Our community — the Washington University community — is currently spread across the globe. Even those remaining in the St. Louis region are isolated and distanced, one from the other. Where are the lifelines? How do we stay connected beyond our classes and our daily work lives?
At the Center for the Humanities, with April’s National Poetry Month right around the corner, we decided: this is how we do it!
Next week the humanities center is launching Life/Lines, a poetry project that invites everyone — from the published poet to those who have never written a word of poetry in their lives — to create short poems in response to a daily prompt. Because Washington University is international, multilingual institution, we are accepting poetry in any language. All poems will be published on our website. (Authors can decide whether or not they want their names included.)

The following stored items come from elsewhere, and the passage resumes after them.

First-principles data

Compound  Symmetry  System  Theory  Result
Mn2Ge  #194  As incorporated on the Ge sublattice, 16.7% As-doped  HSE03  mean density of states in a window of roughly ±0.4 eV centred on EF 0.622 states/eV per atom; spin polarization around the Fermi energy -49.77 %; total spin magnetic moment of the cell 49.77 μB; largest atomic spin magnetic moment 4.242 μB
L10 NiCo(110) surface  -  5.1-Å-thick slab  DFT-PBEsol  work function 4.91 eV
Zr6ON  #149  -  vdW-DF3-opt1  average volume per atom 17.7 Å³/atom
BiSc4Se2  #11  Sn incorporated on the Bi sublattice, on 1 of 4 sublattice sites  hybrid DFT (HSE06)  ΔE_sub -0.07 eV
When VZrC2 (P4/mmm) is calculated with LDA, the formation energy per atom is -0.55 eV/atom.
First-principles data

- SnLi$_2$F$_6$ (P$\bar{3}$1m): DFT-PBE cell volume per atom 11.3 Å³/atom
- ZnCdSSe (R3m), -1% (0001) biaxial strain: Stillinger-Weber (force field) cell volume per atom 23.3 Å³/atom
- AlGaP$_2$ (R3m): PBE+D3(BJ) (remark: without LO-TO splitting) highest optical phonon frequency at Γ 445 1/cm
- GaP (R-3m): PW91 cell volume per atom 21.3 Å³/atom [experiment: GaP (F-43m): volume 20.24 Å³/atom (diffraction)]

We ran r²SCAN on a neutral Sc vacancy (V(Sc)) (site 3 of 3) in tetragonal Sc-Cu-Zn compound Sc5CuZn4 (space group P4/mmm, no. 123) (40-atom cell, from the pure elements) and found that its formation energy E_f is 2.1 eV.
When a neutral C vacancy (V(C)) (site 3 of 4) in tetragonal hafnium titanium carbide (Hf5TiC6) (space group P4/mmm, no. 123) (48-atom cell, from the pure elements) is calculated with r²SCAN, the formation energy E_f is 1.1 eV.
When a neutral Ba interstitial (Ba(i)) in cubic BaSrCaFeO6 (space group F-43m, no. 216) (30-atom cell, from the pure elements) is calculated with r²SCAN, the formation energy E_f is -0.2 eV.
When a neutral N interstitial (N(i)) in tetragonal Sc-Ru-Ni compound Sc5RuNi2 (space group I4/mcm, no. 140) (32-atom cell, from the pure elements) is calculated with PBEsol, the formation energy E_f is -2.4 eV.
When a neutral Pd vacancy in Ti4PdS8 (space group F-43m) (52-atom cell, from the pure elements) is calculated with r2SCAN+SOC, the formation energy E_f is 0.1 eV.
When a neutral Na vacancy (V(Na)) in cubic potassium sodium iron fluoride (K2NaFeF6) (space group Fm-3m, no. 225) (40-atom cell, from the pure elements) is calculated with WC (remark: doubtful: it includes the strain energy of another functional's geometry), the formation energy E_f is 4.4 eV.
When a neutral Ba-on-Ca antisite in Ba2SrCa (space group P4mm) (32-atom cell, from the pure elements) is calculated with r²SCAN, the formation energy E_f is 0.1 eV.
When a neutral N vacancy in NbCrN (space group P4/nmm) (24-atom cell, from the pure elements) is calculated with HSE06 (remark: doubtful: it includes the strain energy of another functional's geometry), the formation energy E_f is 2.8 eV.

According to LDA, ordered Ge<sub>0.4</sub>Si<sub>0.6</sub> (R3m) (biaxially strained by +1% in the (0001) plane) (remark: doubtful) has an average electron effective mass of 0.29 m₀. At the WC level, layered Li2MnO3 (C2/m) (+1.6% uniaxial strain along [010]) (remark: doubtful) shows an average electron effective mass of 3.47 m₀. At the PBE level, a sheet of SnMgO2 (-2% biaxial strain in its plane) shows an average electron effective mass of 0.77 m₀. According to LDA, SnWO<sub>5</sub> (I4mm) has an average electron effective mass of 1.34 m₀. According to PBE, cubic potassium antimonide (Fm-3m) (under 3 GPa pressure) has an average electron effective mass of 0.15 m₀. At the PBEsol level, cubic Cs3AlF6 (Fm-3m) (+2% uniaxial strain along [111]) shows an average electron effective mass of 0.43 m₀. At the r²SCAN+D3(BJ) level, chalcopyrite ZGP (uniaxial strain ε = +1% along [001]) shows an average electron effective mass of 0.36 m₀. At the r2SCAN level, NaMgF3 (Pnma) (+4.5% uniaxial strain along [100], other dimensions held) shows an average electron effective mass of 0.55 m₀.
Calculated properties

We ran GGA-PBEsol on Ti$_{6}$Co$_{5}$Ni$_{3}$Zn$_{2}$ intermetallic [Pm] and found that its enthalpy of formation is -0.40 eV per atom.
When NbMo$_{3}$S$_{3}$Se$_{5}$ [Cm] is calculated with DFT-LDA, the D(E) averaged from about 0.4 eV below to about 0.4 eV above E$_{F}$ is 0.339 states/eV per atom.
We ran GGA-PBEsol on Nb$_{2}$RuAl$_{3}$ intermetallic [P6$_{3}$/mmc] and found that its lowest ω$_{opt}$(Γ) (< 0 if imaginary) is 96.31 cm^-1.
When a Cu$_{Mg}$ center in magnesium platinum silicide Mg$_{2}$Pt$_{3}$Si [R-3m] (1 of 8 replaced) is calculated with LAK (remark: doubtful: it includes the strain energy of another functional's geometry), the ΔE$_{sub}$ is 1.27 eV.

Calculated properties

We ran DFT (PBE) on Fe3Al (Fm-3m) and found that its DOS within ~0.2 eV of E_F is 0.891 states/eV per atom, its average Fermi velocity is 2.528 10⁵ m/s, its spin polarisation of the electronic states near the Fermi level is -50.64 % and its largest local magnetic moment (spin contribution) is 2.370 μB. Measurements on it find an ordered moment of 1.46 μB (D03, for Fe, Fe1 site).

We ran DFT-LDA on intermetallic WMo2Pt6 (#12) (uniaxial strain ε = -2.4% along [001]) and found that its DOS within ~0.2 eV of E_F is 0.559 states/eV per atom.

We ran rev-vdW-DF2 on Sn4C3Ge (#156) (uniaxial strain ε = +1% along [1-100]) and found that its DOS within ~0.2 eV of E_F is 0.227 states/eV per atom, its E_strained − E_unstrained is 0.385 meV per atom and its applied uniaxial stress (σ > 0 for tension) is 0.723 GPa.

When TlSe-type InTlTe2 is calculated with DFT (PBEsol) (remark: doubtful), the DOS within ~0.2 eV of E_F is 0.334 states/eV per atom.

We ran WC on Pd (Fm-3m) and found that its DOS within ~0.2 eV of E_F is 2.129 states/eV per atom and its average Fermi velocity is 2.991 10⁵ m/s.

When InBAsSb (#25) is calculated with DFT (PBEsol), the DOS within ~0.2 eV of E_F is 0.459 states/eV per atom and the average Fermi velocity is 6.423 10⁵ m/s.

We ran rVV10 on NbSnTe4 (P3m1) (+1.5% biaxial strain in the (0001) plane) and found that its DOS within ~0.2 eV of E_F is 0.879 states/eV per atom, its E_strained − E_unstrained is 2.979 meV per atom and its average of the two in-plane principal stresses (tension taken as positive) is 0.978 GPa.

When YTaP2Cl2 (#187) is calculated with r²SCAN+D3(BJ) (remark: doubtful), the DOS within ~0.2 eV of E_F is 0.623 states/eV per atom.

We hope this daily poetry practice will generate and sustain the Life/Lines among us. We also hope it will create a vibrant and lasting archive of how our faculty, staff and students survived these most unprecedented of times.
One glimpse at any social media outlet over the past week reveals just how much the arts and the humanities are nourishing our hearts and minds and keeping us connected during these days of distance. Of course, that is what the arts and humanities do … and have always done. They generate and sustain human/ties.
But it is especially evident now, from our quarantined stations of isolation, that it is the poems, the novels, the films, the contested histories (including of 1918!), the music, the images of works of art from shuttered museums, and our lively conversations about them, that are our daily sustenance.